Job Failure Detection can be used prevent problematic jobs from wasting precious render time on the farm. There are two types of failure detection, which are explained below. By default, jobs will fail after they have accumulated 100 errors, but this can be changed in the Job Settings in the Repository Options.
Job Failure Detection
A job will enter the Failed state when it has accumulated the maximum number of errors that are permitted. Once in the failed state, the job will no longer be picked up by slaves for rendering without manual intervention. Because of this, job failure detection can help ensure that problematic jobs are flagged appropriately and therefore won't waste precious rendering time. In the Repository Options, you can setup failure settings for an entire job, or for individual tasks.

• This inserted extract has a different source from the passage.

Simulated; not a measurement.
{"formula": "Ra3MnTa2O9", "space_group": "P-3m1", "property": "magnetic ordering temperature, exchange couplings and magnons", "method": {"name": "r²SCAN+U (U = 1.7 eV on Mn) fit to collinear orders' energies, with a classical Monte Carlo", "program": "The DFT code and UppASD 6.0.2", "known_error": "On oxides and fluorides with a U it was mostly too low, and came within a quarter of the measured ordering temperature for 7 of 9 in our first test but only 1 of 11 in a second, where it gave 0.1 to 2 times the measured one, and it was far too high for a ferromagnetic iodide."}, "notes": ["These values belong to the calculated collinear order, which may well not be the real one, and another order would have others.", "The couplings are from the energies of collinear orders, with the relaxed crystal held. 6 runs were made, in cells of up to 30 atoms. The k-meshes have 24 to 36 points.", "They are fitted to E = −Σ J e·e over pairs of unit vectors, so a positive J favours parallel spins. There are 3 couplings, out to 9.4 Å, which take in those of longer bonds. They have as many terms as there are energies, so nothing tests the fit.", "The model leaves out anisotropy, which can hold a collinear order against a small gain.", "The Curie–Weiss temperature is much rougher than an ordering temperature, and can have the wrong sign where couplings compete.", "A coupling's neighbours are the number of such pairs that an atom of its first site has, on average.", "With the same couplings, quantum spins S would have mean-field and Curie–Weiss temperatures (S + 1)/S times as large as these classical ones.", "With a U the couplings and magnons may still be too strong. Classical spins order too low, which can hide that in the temperature.", "The values leave out spin–orbit coupling.", "The remaining notes are on the crystal's structure and ground state.", "Nearly all the compounds of Ra from which the hull is built are copies of like elements' compounds, so a missing competing phase is likelier than usual.", "In our tests on oxides of divalent Mn or Ni, the gap in r²SCAN with a U was mostly too narrow, by up to 1.8 eV.", "r²SCAN+U can choose the wrong magnetic order, or give one to a crystal that really has none."], "caution": "Some of these results are doubtful; see the notes after them.", "values": {"neel_temperature_K": null, "mean_field_temperature_K": null, "curie_weiss_temperature_K": -14, "model_keeps_the_order": false, "magnon_bandwidth_meV": null, "mean_spins_with_what_they_induce_μB": {"Mn": 5.0}, "chief_couplings": [{"pair": "Mn–Mn", "distance_Å": 5.9, "neighbours": 6, "spins": "67% opposed", "J_meV": -0.54}, {"pair": "Mn–Mn", "distance_Å": 7.26, "neighbours": 2, "spins": "parallel", "J_meV": -0.04}, {"pair": "Mn–Mn", "distance_Å": 9.36, "neighbours": 12, "spins": "67% opposed", "J_meV": -0.03}]}, "structure": {"cell": {"a": 5.902, "c": 7.262}, "sites": [["Ra", "1a", 0, 0, 0], ["Ra", "2d", "1/3", "2/3", 0.337], ["Mn", "1b", 0, 0, 0.5], ["Ta", "2d", "1/3", "2/3", 0.828], ["O", "3e", 0.5, 0, 0], ["O", "6i", 0.1757, 0.8243, 0.6817]], "relaxed_in": "r²SCAN+U (U = 1.7 eV on Mn)", "starting_structure": "a guess, made by putting other elements into another crystal's structure, with its cell estimated from like compounds, by learned potentials and a fit to DFT's volumes"}, "ground_state": {"method": "r²SCAN+U", "program": "dft", "energy_above_hull_meV_per_atom": 0, "magnetic_order": "antiferromagnetic"}, "notes_on_the_results": {"notes": ["All of one atom's couplings add up to: Mn +1.11 meV. In such a sum each counts as positive where it favours this order. In the model, parallel spins lie 2.4 meV per spin above this order, with the structure held.", "Cooled in UppASD, the model ends in a spiral or canted state, 0.30 meV per spin below this order. That gain is 34.9% of the cooled state's energy. In that state the Mn–Mn pairs at 5.90 Å that are parallel in this order have a mean cosine of −0.50, and the Mn–Mn pairs at 5.90 Å that are opposed in this order have a mean cosine of −0.50.", "In a classical Monte Carlo (UppASD) the cooled state orders at 2.8 K, against 6.6 K in mean field. Since that state isn't the collinear order that was calculated, neither of its temperatures is given as a value."]}, "run_times": {"this_property": ["r²SCAN+U single point, 4 runs (30 atoms, 24 k-points, spin-polarised): 32 to 44 s each on 16 vCPUs (Intel Xeon), summing to 2.6 min.", "r²SCAN+U single point, 2 runs (30 atoms, 36 k-points, spin-polarised): 1.7 to 1.8 min each on 4 vCPUs (Intel Xeon).", "UppASD, classical Heisenberg Monte Carlo temperature scan with the model's ground state (2 spins and 20 couplings per cell, supercells of some thousands of spins): 24 s on 16 vCPUs (Intel Xeon).", "Together these used 61 vCPU-minutes."]}}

If you've resolved the problem that was causing the job to fail, you can right-click on it in the Monitor and select Resume Failed Job. You will be prompted with the option to ignore failed job and task detection going forward.
If you choose not to ignore failure detection, make sure to clear the job's errors, or a new error will result in the job failing again because its error limit is still over the maximum. To clear a job's errors, right-click on it and select Job Reports -> Clear Error Reports.
Slave Failure Detection
Slave failure detection works a little differently than job failure detection. Basically, if a particular slave reports consecutive errors for a job, it will add itself to the job's bad slave list.
When a slave is on a job's bad list, it won't try to render that job again until all good jobs in the queue have finished. This helps ensure that one or two problematic slaves won't continue reporting errors for jobs they likely are unable to render. Once the problem has been resolved, you can remove a slave from a job's bad list by right-clicking on the job in the Monitor and selecting View Bad Slaves. You can also choose to have your job ignore bad slave detection if you wish.